## TASK
Every line of the material below needs to be written out exactly, please.

## STORED DATA

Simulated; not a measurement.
{"material": "amorphous Nb₂Zr₂O₉ on 4H-SiC", "family": "amorphous insulators on GaN and silicon carbide", "design": {"channel": "4H-SiC", "host": "Zr", "guest": "Nb", "share": 0.5, "nitrogen": 0}, "what": "one periodic stack of amorphous Nb₂Zr₂O₉ and 4H-SiC(0001), with two interfaces", "formula": "Nb14Zr14C120H24O75Si120", "method": "Quenched from the melt with the learned potential PET-MAD, and partly relaxed in r²SCAN with the channel's inner planes held. The barriers use this stack's line-up, HSE06 edges for the channel, and dielectric-dependent PBE0 edges for the vibrating glass. The channel is two mirrored halves, whose backs are capped with hydrogen and face each other across a gap.", "check_against_measurements": {"summary": "Barriers for holes were compared with 18 photoemission values from three groups, mostly of simple oxides on GaN. A change of insulator within one group's values was 0.63 eV off, against 1.03 eV for predicting no change, but among the metal oxides alone it was hardly better than predicting no change. Barriers for electrons failed the same check (1.6 eV off, no better than no change), and oxynitrides, the interface's own dipole and the other properties are unchecked.", "properties": {"barrier for holes": {"bar": "missed, with an error in a change of 0.63 eV, where 0.5 was allowed and predicting no change gives 1.03", "least_change_taken_as_resolved": "0.65 eV"}}, "failed": {"barrier for electrons": "an error in a change of 1.63 eV, against a bar of 0.50 and 1.60 for predicting no change"}}, "known_limit": "Against 12 measured cases on GaN and SiC, ten of this method's conduction edges were within about 0.8 eV, as often high as low. MgO's was about 3 eV too low, and that of an oxide of Al and Ti 1.5 eV too high. So a change in the barrier for electrons between insulators was no better than predicting none.", "caveats": ["By our own rule, a cell is partly crystallised if its cations' strongest Bragg peak is over half a perfect crystal's. Glassy ones have 0.15 to 0.4 of 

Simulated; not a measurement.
{"formula": "C12H10O12Pb3", "space_group": "C2/c", "property": "effective masses", "method": {"name": "r²SCAN+rVV10 without spin–orbit coupling or phonons, as the bare bands' conductivity masses, averaged over each edge's carriers at 300 K", "program": "The DFT code and BoltzTraP2 26.3.1"}, "notes": ["The layers lie in the bc plane.", "A carrier's mass is the harmonic mean over directions.", "The distance to the next band is the least at one k-point, among the states within 0.1 eV of the edge.", "A density-of-states mass gives the effective density of states at 300 K, and can lie under the conductivity mass where a band isn't parabolic.", "Spin–orbit coupling on its heavy atoms can change the masses markedly.", "Coordinates of k are in the reciprocal axes of the conventional cell.", "The remaining notes are on the crystal's structure and ground state.", "The gap in r²SCAN+rVV10 is typically 20 to 30% too narrow, by our tests.", "With spin–orbit coupling a gap in r²SCAN+rVV10 is usually too narrow, so it needn't be nearer the real one than the gap without."], "caution": "Some of these results are doubtful; see the notes after them.", "values": {"electron_mass_mₑ": 2.9, "electron_masses_by_direction_mₑ": {"along a": 1.7, "along b": 4.3, "normal to the ab plane": 4.5}, "electron_mass_within_layers_mₑ": 4.4, "electron_density_of_states_mass_mₑ": 3.1, "effective_density_of_conduction_states_at_300_K_per_cm3": 1.3e+20, "conduction_bottom_at": "Γ", "distance_to_the_next_conduction_band_eV": 0.01, "hole_mass_mₑ": 17, "hole_masses_by_direction_mₑ": {"along c": 12, "along b": 16, "normal to the bc plane": 32}, "hole_mass_within_layers_mₑ": 13, "hole_density_of_states_mass_mₑ": 14, "effective_density_of_valence_states_at_300_K_per_cm3": 1.3e+21, "valence_top_at": "near k = (0.32, 0, 0.44)", "distance_to_the_next_valence_band_eV": 0.0}, "structure": {"cell": {"a": 19.388, "b": 8.115, "c": 9.705, "beta": 92.88}, "sites": [["Pb", "4e", 0, 0.0355, 0.25], ["Pb", "8f", 0.1849, 0.0345, 0.5448], ["H", "8f", 0.0211, 0.3895, 0.8349], ["H", "8f", 0.0561, 0.5002, 0.9743], ["H", "8f", 0.0923, 0.4389, 0.1987], ["H", "8f", 0.1728, 0.3898, 0.9359], ["H", "8f", 0.1827, 0.4653, 0.1988], ["C", "8f", 0.0465, 0.2416, 0.0059], ["C", "8f", 0.0623, 0.3868, 0.9163], ["C", "8f", 0.1323, 0.3882, 0.8533], ["C", "8f", 0.1388, 0.4551, 0.2651], ["C", "8f", 0.1476, 0.2432, 0.7619], ["C", "8f", 0.1514, 0.3, 0.3488], ["O", "8f", 0.0059, 0.2663, 0.1007], ["O", "8f", 0.0721, 0.1014, 0.9806], ["O", "8f", 0.1016, 0.1895, 0.6754], ["O", "8f", 0.1317, 0.1615, 0.3029], ["O", "8f", 0.1847, 0.3139, 0.4644], ["O", "8f", 0.2085, 0.1878, 0.7672]], "relaxed_in": "r²SCAN+rVV10", "starting_structure": "a measured one from the Crystallography Open Database"}, "ground_state": {"method": "r²SCAN+rVV10", "program": "dft", "energy_above_hull_meV_per_atom": 115, "magnetic_order": "none"}, "notes_on_the_results": {"notes": ["The remaining notes are on the crystal's structure and ground state.", "The ground state's band edges weren't searched for again with spin–orbit coupling, so its gap with that may be too wide."], "on_the_method": {"known_error": "We have no test on bands as narrow as its holes', whose masses depend strongly on the functional, and whose real carriers often hop as small polarons."}}, "run_times": {"this_property": ["r²SCAN+rVV10 single point with band energies, 7 runs (74 atoms, 15 k-points): from 8 s (bands at 1 k-point) to 1.8 min (bands at 320 k-points) on 16 vCPUs (AMD EPYC), summing to 5.4 min.", "BoltzTraP2, band interpolation and Boltzmann transport (74 atoms, 12 bands, 268 irreducible k-points): 15 s on 4 vCPUs (AMD EPYC).", "Together these used 87 vCPU-minutes."]}}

## EXPECTED ANSWER
Simulated; not a measurement.
{"material": "amorphous Nb₂Zr₂O₉ on 4H-SiC", "family": "amorphous insulators on GaN and silicon carbide", "design": {"channel": "4H-SiC", "host": "Zr", "guest": "Nb", "share": 0.5, "nitrogen": 0}, "what": "one periodic stack of amorphous Nb₂Zr₂O₉ and 4H-SiC(0001), with two interfaces", "formula": "Nb14Zr14C120H24O75Si120", "method": "Quenched from the melt with the learned potential PET-MAD, and partly relaxed in r²SCAN with the channel's inner planes held. The barriers use this stack's line-up, HSE06 edges for the channel, and dielectric-dependent PBE0 edges for the vibrating glass. The channel is two mirrored halves, whose backs are capped with hydrogen and face each other across a gap.", "check_against_measurements": {"summary": "Barriers for holes were compared with 18 photoemission values from three groups, mostly of simple oxides on GaN. A change of insulator within one group's values was 0.63 eV off, against 1.03 eV for predicting no change, but among the metal oxides alone it was hardly better than predicting no change. Barriers for electrons failed the same check (1.6 eV off, no better than no change), and oxynitrides, the interface's own dipole and the other properties are unchecked.", "properties": {"barrier for holes": {"bar": "missed, with an error in a change of 0.63 eV, where 0.5 was allowed and predicting no change gives 1.03", "least_change_taken_as_resolved": "0.65 eV"}}, "failed": {"barrier for electrons": "an error in a change of 1.63 eV, against a bar of 0.50 and 1.60 for predicting no change"}}, "known_limit": "Against 12 measured cases on GaN and SiC, ten of this method's conduction edges were within about 0.8 eV, as often high as low. MgO's was about 3 eV too low, and that of an oxide of Al and Ti 1.5 eV too high. So a change in the barrier for electrons between insulators was no better than predicting none.", "caveats": ["By our own rule, a cell is partly crystallised if its cations' strongest Bragg peak is over half a perfect crystal's. Glassy ones have 0.15 to 0.4 of 

Simulated; not a measurement.
{"formula": "C12H10O12Pb3", "space_group": "C2/c", "property": "effective masses", "method": {"name": "r²SCAN+rVV10 without spin–orbit coupling or phonons, as the bare bands' conductivity masses, averaged over each edge's carriers at 300 K", "program": "The DFT code and BoltzTraP2 26.3.1"}, "notes": ["The layers lie in the bc plane.", "A carrier's mass is the harmonic mean over directions.", "The distance to the next band is the least at one k-point, among the states within 0.1 eV of the edge.", "A density-of-states mass gives the effective density of states at 300 K, and can lie under the conductivity mass where a band isn't parabolic.", "Spin–orbit coupling on its heavy atoms can change the masses markedly.", "Coordinates of k are in the reciprocal axes of the conventional cell.", "The remaining notes are on the crystal's structure and ground state.", "The gap in r²SCAN+rVV10 is typically 20 to 30% too narrow, by our tests.", "With spin–orbit coupling a gap in r²SCAN+rVV10 is usually too narrow, so it needn't be nearer the real one than the gap without."], "caution": "Some of these results are doubtful; see the notes after them.", "values": {"electron_mass_mₑ": 2.9, "electron_masses_by_direction_mₑ": {"along a": 1.7, "along b": 4.3, "normal to the ab plane": 4.5}, "electron_mass_within_layers_mₑ": 4.4, "electron_density_of_states_mass_mₑ": 3.1, "effective_density_of_conduction_states_at_300_K_per_cm3": 1.3e+20, "conduction_bottom_at": "Γ", "distance_to_the_next_conduction_band_eV": 0.01, "hole_mass_mₑ": 17, "hole_masses_by_direction_mₑ": {"along c": 12, "along b": 16, "normal to the bc plane": 32}, "hole_mass_within_layers_mₑ": 13, "hole_density_of_states_mass_mₑ": 14, "effective_density_of_valence_states_at_300_K_per_cm3": 1.3e+21, "valence_top_at": "near k = (0.32, 0, 0.44)", "distance_to_the_next_valence_band_eV": 0.0}, "structure": {"cell": {"a": 19.388, "b": 8.115, "c": 9.705, "beta": 92.88}, "sites": [["Pb", "4e", 0, 0.0355, 0.25], ["Pb", "8f", 0.1849, 0.0345, 0.5448], ["H", "8f", 0.0211, 0.3895, 0.8349], ["H", "8f", 0.0561, 0.5002, 0.9743], ["H", "8f", 0.0923, 0.4389, 0.1987], ["H", "8f", 0.1728, 0.3898, 0.9359], ["H", "8f", 0.1827, 0.4653, 0.1988], ["C", "8f", 0.0465, 0.2416, 0.0059], ["C", "8f", 0.0623, 0.3868, 0.9163], ["C", "8f", 0.1323, 0.3882, 0.8533], ["C", "8f", 0.1388, 0.4551, 0.2651], ["C", "8f", 0.1476, 0.2432, 0.7619], ["C", "8f", 0.1514, 0.3, 0.3488], ["O", "8f", 0.0059, 0.2663, 0.1007], ["O", "8f", 0.0721, 0.1014, 0.9806], ["O", "8f", 0.1016, 0.1895, 0.6754], ["O", "8f", 0.1317, 0.1615, 0.3029], ["O", "8f", 0.1847, 0.3139, 0.4644], ["O", "8f", 0.2085, 0.1878, 0.7672]], "relaxed_in": "r²SCAN+rVV10", "starting_structure": "a measured one from the Crystallography Open Database"}, "ground_state": {"method": "r²SCAN+rVV10", "program": "dft", "energy_above_hull_meV_per_atom": 115, "magnetic_order": "none"}, "notes_on_the_results": {"notes": ["The remaining notes are on the crystal's structure and ground state.", "The ground state's band edges weren't searched for again with spin–orbit coupling, so its gap with that may be too wide."], "on_the_method": {"known_error": "We have no test on bands as narrow as its holes', whose masses depend strongly on the functional, and whose real carriers often hop as small polarons."}}, "run_times": {"this_property": ["r²SCAN+rVV10 single point with band energies, 7 runs (74 atoms, 15 k-points): from 8 s (bands at 1 k-point) to 1.8 min (bands at 320 k-points) on 16 vCPUs (AMD EPYC), summing to 5.4 min.", "BoltzTraP2, band interpolation and Boltzmann transport (74 atoms, 12 bands, 268 irreducible k-points): 15 s on 4 vCPUs (AMD EPYC).", "Together these used 87 vCPU-minutes."]}}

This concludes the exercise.